MIDNIGHT OF ART. Ways of Collecting: Karel Babíček’s Collection
01. July 2022
The exhibition cycle Ways of Collecting presents various approaches to collecting by unveiling local and international private collections seldom available to the public, beginning with Midnight of Art, an exhibition dedicated to the collection of Karel Babíček (1956).
In 1991, the collector, curator, and entrepreneur opened Behémót Gallery, one of the first private art galleries in Prague. The gallery was founded along the New York model, with a focus on its exhibition programme, keeping abreast of current events, and communicating across generations. Babíček was the first to seek out conceptual works for his collection and to support the creation of such works. His gallery also showed multimedia and performance art.
The collection includes works by Krištof Kintera, Vladimír Kokolia, Petr Kvíčala, Vladimír Merta, Jiří Příhoda, Václav Stratil, Adriena Šimotová, Kateřina Vincourová, Margita Titlová-Ylovsky, Josef Žáček, and others. Even today, Babíček continues to follow the Czech art scene and to add to his collection.
In the second half of the 1990s, Karel Babíček also was the manager and curator of Prague’s Nová síň (New Hall) exhibition hall, where he fulfilled his great ambition to put on large international projects featuring renowned artists. During his time there, he thus presented exhibitions by Tony Cragg, Nancy Davidson, Jürgen Drescher, Gordon Matta-Clark, Jaques Monory, Julian Opie and Philippe Ramette.
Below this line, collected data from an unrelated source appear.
Predictions of a model fitted to DFT for materials that may not exist (not calculations)

ML-r²SCAN run on TiPtCuC (F-43m) finished: cohesive energy = 5.9 eV/atom
ML-r²SCAN+rVV10 run on Rb5Lu2P3H3Se13 (P212121) finished: Debye temperature = 164 K
ML-r²SCAN run on CdMgVO4F (C2/c) finished: mean longitudinal polar phonon = 50 meV
ML-r²SCAN+rVV10 run on Sr8Ca8Al8SnRh7 (I-4) finished: permittivity at 633 nm (ε1) = -2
# ML estimates for possibly hypothetical materials (not simulated directly)

When Sc2Pt on Cd2SeTe(110) is calculated with ML-r²SCAN, the interface energy is -0.59 J/m².

We ran ML-r²SCAN on the Si (001)–La2Ni3 interface, with segregated Pd and found that its interface energy is -1.18 J/m².

When the CdSe (000-1)–Ca5Au3 interface is calculated with ML-r²SCAN, the interface energy is -2.11 J/m².

We ran ML-r²SCAN on the Si (110)–ErBi interface, with segregated Er and found that its interface energy is 0.42 J/m².

We ran ML-r²SCAN on the AlP (001)–ErSi interface and found that its interface energy is 0.04 J/m².

When Ga on 4H-SiC(000-1) is calculated with ML-r²SCAN, the interface energy is 1.41 J/m².

When GdB2 on BAs(001) is calculated with ML-r²SCAN, the interface energy is 0.67 J/m².

When Pd2Ge on AlN(0001) is calculated with ML-r²SCAN, the interface energy is 2.29 J/m².

When the AlN (000-1)–Ag3In interface is calculated with ML-r²SCAN, the interface energy is 1.80 J/m².

We ran ML-r²SCAN on NbNi3 on InP(001) and found that its interface energy is 0.36 J/m².

When the In2AsP (001)–OsO2 interface is calculated with ML-r²SCAN, the interface energy is -1.29 J/m².

When the AlGaN2 (0001)–TiB2 interface is calculated with ML-r²SCAN, the interface energy is 0.80 J/m².

We ran ML-r²SCAN on the AlGaN2 (000-1)–InBi interface and found that its interface energy is 1.85 J/m².

We ran ML-r²SCAN on the BAs (001)–HfNi2Si2 interface and found that its interface energy is 1.29 J/m².

When the InAlAs2 (110)–MoIr3 interface is calculated with ML-r²SCAN, the interface energy is 1.23 J/m².

We ran ML-r²SCAN on the GaP (110)–Hf5Sn3 interface and found that its interface energy is -0.06 J/m².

{"formula": "non-crystalline (SiO2)0.551(La2O3)0.181(Y2O3)0.181(Al2O3)0.087", "xc": "ML-DFT (r2SCAN)", "remark": "a learned potential made the glass", "static relative permittivity": 13.0}
{"formula": "non-crystalline B2O3–ZnO (98 mol% B2O3, 2 mol% ZnO)", "xc": "ML-DFT (r2SCAN)", "remark": "a learned potential made the glass", "static relative permittivity": 3.70}
{"formula": "non-crystalline Si0.66Al0.34O1.62N0.14", "xc": "ML-DFT (r2SCAN)", "remark": "a learned potential made the glass", "static relative permittivity": 5.29}
{"formula": "amorphous Si60P26Al14 oxide", "xc": "ML-DFT (r2SCAN)", "remark": "a learned potential made the glass", "static relative permittivity": 4.13}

Babíček’s activities significantly influenced events on the 1990s art scene. His engagement was ambitious, had a lasting impact, and above all was not just local. The Babíček collection includes more than 120 works, including several important pieces that deserve to be shown as part of the permanent exhibitions at state-run galleries. He views his collection as a unified whole that should in some way be preserved as an important record of the 1990s, as documentation of the immense upsurge of creative forces in the modern Czech democracy and as proof of the creativity that sprang from the country’s newfound freedom.